Cosmological solutions in multidimensional model with multiple exponential potential

TL;DR

This paper derives and analyzes cosmological solutions in a multidimensional scalar field model with exponential potentials, identifying conditions for different expansion behaviors and exploring quantum wave functions.

Contribution

It presents new exact classical solutions with power-law and exponential scale factors, and quantum solutions to the Wheeler-DeWitt equation in this context.

Findings

Power-law solutions occur only with linearly independent coupling vectors.

Exponential solutions occur with linearly dependent coupling vectors.

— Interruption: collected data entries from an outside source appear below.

First-principles data

Q: What does SOGGA give for Cu1 Ir1 S4 Si1 (space group Imma)?
A: The electron effective mass is 0.40 electron masses.

Task: estimate the PET-OMat-S (machine-learned potential) result for HfPt2Ag (space group I4/mmm).
Answer: shear modulus (Hill average) 80.65 GPa, Young's modulus (Hill average) 211.7 GPa, elastic constant C11 246.9 GPa, elastic constant C12 153.7 GPa, elastic constant C13 152.0 GPa and elastic constant C33 291.9 GPa

Q: What does MACE-MPA-0 (machine-learned potential) give for Al1 Hf1 Li1 Pt1 (space group F-43m)?
A: The longitudinal speed of sound in a polycrystal is 5.026 km/s, the transverse speed of sound in a polycrystal is 2.758 km/s and the elastic Debye temperature is 366.8 K.

Task: estimate the PET-MAD-S 1.6 (machine-learned potential) result for Ca1 Ga3 Zn2 (space group P6/mmm).
Answer: elastic constant C11 77.85 GPa, elastic constant C12 41.69 GPa, elastic constant C13 30.59 GPa, elastic constant C33 112.0 GPa and elastic constant C44 -0.72 GPa

Q: What does SevenNet-l3i5+D3(BJ) (machine-learned potential) give for Al7 As2 P5 (space group R3m)?
A: The shear modulus (Hill average) is 38.24 GPa, the Young's modulus (Hill average) is 100.5 GPa, the elastic constant C11 is 151.7 GPa, the elastic constant C12 is 65.01 GPa, the elastic constant C13 is 52.85 GPa and the elastic constant C33 is 162.8 GPa.

Q: What does r2SCAN+D3(BJ) give for Ga1 In1 Sc1 Y1 (space group F-43m)?
A: The volume is 22.3 Å³ per atom.

Q: What does MACE-MPA-0 (machine-learned potential) give for TaMoVCrC2 (space group P4mm)?
A: The lowest optical phonon at the zone centre (negative if imaginary) is 121.1 cm⁻¹.

Task: estimate the r²SCAN result for Cd4AsP7 (space group P2).
Answer: bulk modulus 52 GPa

Q: What does PET-OMat-S (machine-learned potential) give for Al2 Nb1 Rh1 Ru2 (space group P4mm)?
A: The formation energy is -0.65 eV per atom.

Task: estimate the B3LYP+SOC result for Ba1 Cl6 Na2 Sn1 (space group R3) (constrained to the Na<sub>2</sub>SrSnCl<sub>6</sub> lattice).
Answer: computed smallest direct gap 5.120 eV

Task: estimate the GGA-PBEsol result for As1 S2 Tl1 (space group R3m).
Answer: lowest optical phonon at the zone centre (negative if imaginary) 49.31 cm⁻¹

Task: estimate the GGA-PBEsol result for Ca1 Mg4 Sn2 Sr1 Zn2 (space group Amm2).
Answer: volume 24.5 Å³ per atom

Task: estimate the SevenNet-l3i5 (machine-learned potential) result for Cu1 Ni2 Zn4 (space group I4/mmm).
Answer: bulk modulus 117 GPa

Task: estimate the HSE result for Ge3 S2 Se2 Sn3 Te2 (space group Cm) (remark: doubtful: it relaxed to a cell whose proportions differ from the given one's by over 8%).
Answer: formation energy -0.21 eV per atom

Task: estimate the GGA-PBEsol result for Si1 Zr2 (space group I4/mcm).
Answer: volume 18.8 Å³ per atom
Experiment gives it a volume of 19.39 Å³/atom (diffraction).

Task: estimate the LDA result for Li3 Nb1 O4 (space group I4/mmm).
Answer: computed smallest direct gap 1.151 eV

Task: estimate the PET-OMAD-S (machine-learned potential) result for CdAs2 (space group I4122) (-1.6% uniaxial strain along [001]) (remark: without LO-TO splitting).
Answer: highest zone-center phonon 249 cm⁻¹

Q: What does AK13 give for Ba4P2O (space group Cmce) (+1% biaxial strain in the (001) plane)?
A: The computed smallest direct gap is 2.397 eV.

Task: estimate the r²SCAN result for NbPt (space group Amm2) (+1% uniaxial strain along [001]).
Answer: density of states within about 0.2 eV of the Fermi level 0.854 states/eV per atom

Task: estimate the GGA-PBEsol result for Au2 Ba1 Se4 Si1 (space group I222).
Answer: computed band gap 0.49 eV

Task: estimate the PET-MAD-S 1.6 (machine-learned potential) result for Ag1 In2 Li1 S4 (space group I-4).
Answer: elastic constant C44 22.89 GPa, Poisson's ratio (Hill average) 0.351, longitudinal speed of sound in a polycrystal 4.004 km/s, transverse speed of sound in a polycrystal 1.917 km/s and elastic Debye temperature 223.4 K

Q: What does r²SCAN give for As3 Ga5 Sb2 (space group Imm2)?
A: The volume is 25.1 Å³ per atom.

Task: estimate the MACE-MPA-0 (machine-learned potential) result for Co2 Ni2 Ru1 (space group R-3m).
Answer: lowest optical phonon at the zone centre (negative if imaginary) 80.83 cm⁻¹

Task: estimate the HSE06+D3(BJ) result for Cl3 H3 S1 Se2 Zr3 (space group Cm).
Answer: hole mass (harmonic mean over directions) 0.690 m_e, shear modulus (Hill average) 33.51 GPa, Young's modulus (Hill average) 82.92 GPa, highest zone-centre vibration of the computed cell 1418 cm⁻¹, energy of mixing from ZrSHCl and ZrSeHCl in the R3m structure 0.766 meV/atom and Poisson's ratio (Hill average) 0.237

Task: estimate the r²SCAN result for Cu1 K1 Mg1 Se2 (space group P2/c).
Answer: shortest distance from Mg to its first shell of neighbours 2.608 Å and longest distance from Mg to its first shell of neighbours 2.614 Å

Q: What does r²SCAN give for marcasite-type FeSe<sub>2</sub> (space group Pnnm) (+2% (010) biaxial strain)?
A: The volume is 17.0 Å³ per atom.
In the lab, unstrained FeSe2 (Pnnm) shows a volume of 16.52 Å³/atom (198 K, diffraction).

Task: estimate the rMGGAC result for Mg1 O2 Zn1 (space group P-4m2).
Answer: computed smallest direct gap 2.657 eV
Measurements on Mg1 O2 Zn1 (alloy, P63mc) find a band gap of 4.5 eV (film).

Task: estimate the GGA-PBEsol result for Cd3Cu (space group Pmm2) (on the lattice of Ag3Cu).
Answer: computed band gap 0.00 eV

Task: estimate the HSE result for Cu1 Fe3 (space group P6<sub>3</sub>/mmc).
Answer: density of states within about 0.2 eV of the Fermi level 0.401 states/eV per atom, spin polarisation near the Fermi level -40.01 % and largest spin moment on one atom 3.191 μB

Q: What does HSE give for Al1 Na1 O6 Pb2 (space group R3)?
A: The elastic constant C33 is 200.5 GPa, the elastic constant C44 is 67.15 GPa, the Poisson's ratio (Hill average) is 0.276, the longitudinal speed of sound in a polycrystal is 5.332 km/s, the transverse speed of sound in a polycrystal is 2.966 km/s and the elastic Debye temperature is 428.4 K.

Q: What does HSE give for H5 K1 Na2 Zn1 (space group Immm) (-1.5% (001) biaxial strain)?
A: The computed smallest direct gap is 2.933 eV.

Task: estimate the r²SCAN result for MgPb5ZnTe7 (space group R3m).
Answer: hole mass (harmonic mean over directions) 0.572 m_e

A subset of solutions exhibits accelerated expansion.

Abstract

A family of cosmological solutions with $(n+1)$ Ricci-flat spaces in the theory with several scalar fields and multiple exponential potential is obtained when coupling vectors in exponents obey certain relations. Two subclasses of solutions with power-law and exponential behaviour of scale factors are singled out. It is proved that power-law solutions may take place only when coupling vectors are linearly independent and exponential dependence occurs for linearly dependent set of coupling vectors. A subfamily of solutions with accelerated expansion is singled out. A generalized isotropization behaviours of certain classes of general solutions are found. In quantum case exact solutions to Wheeler-DeWitt equation are obtained and special "ground state" wave functions are considered.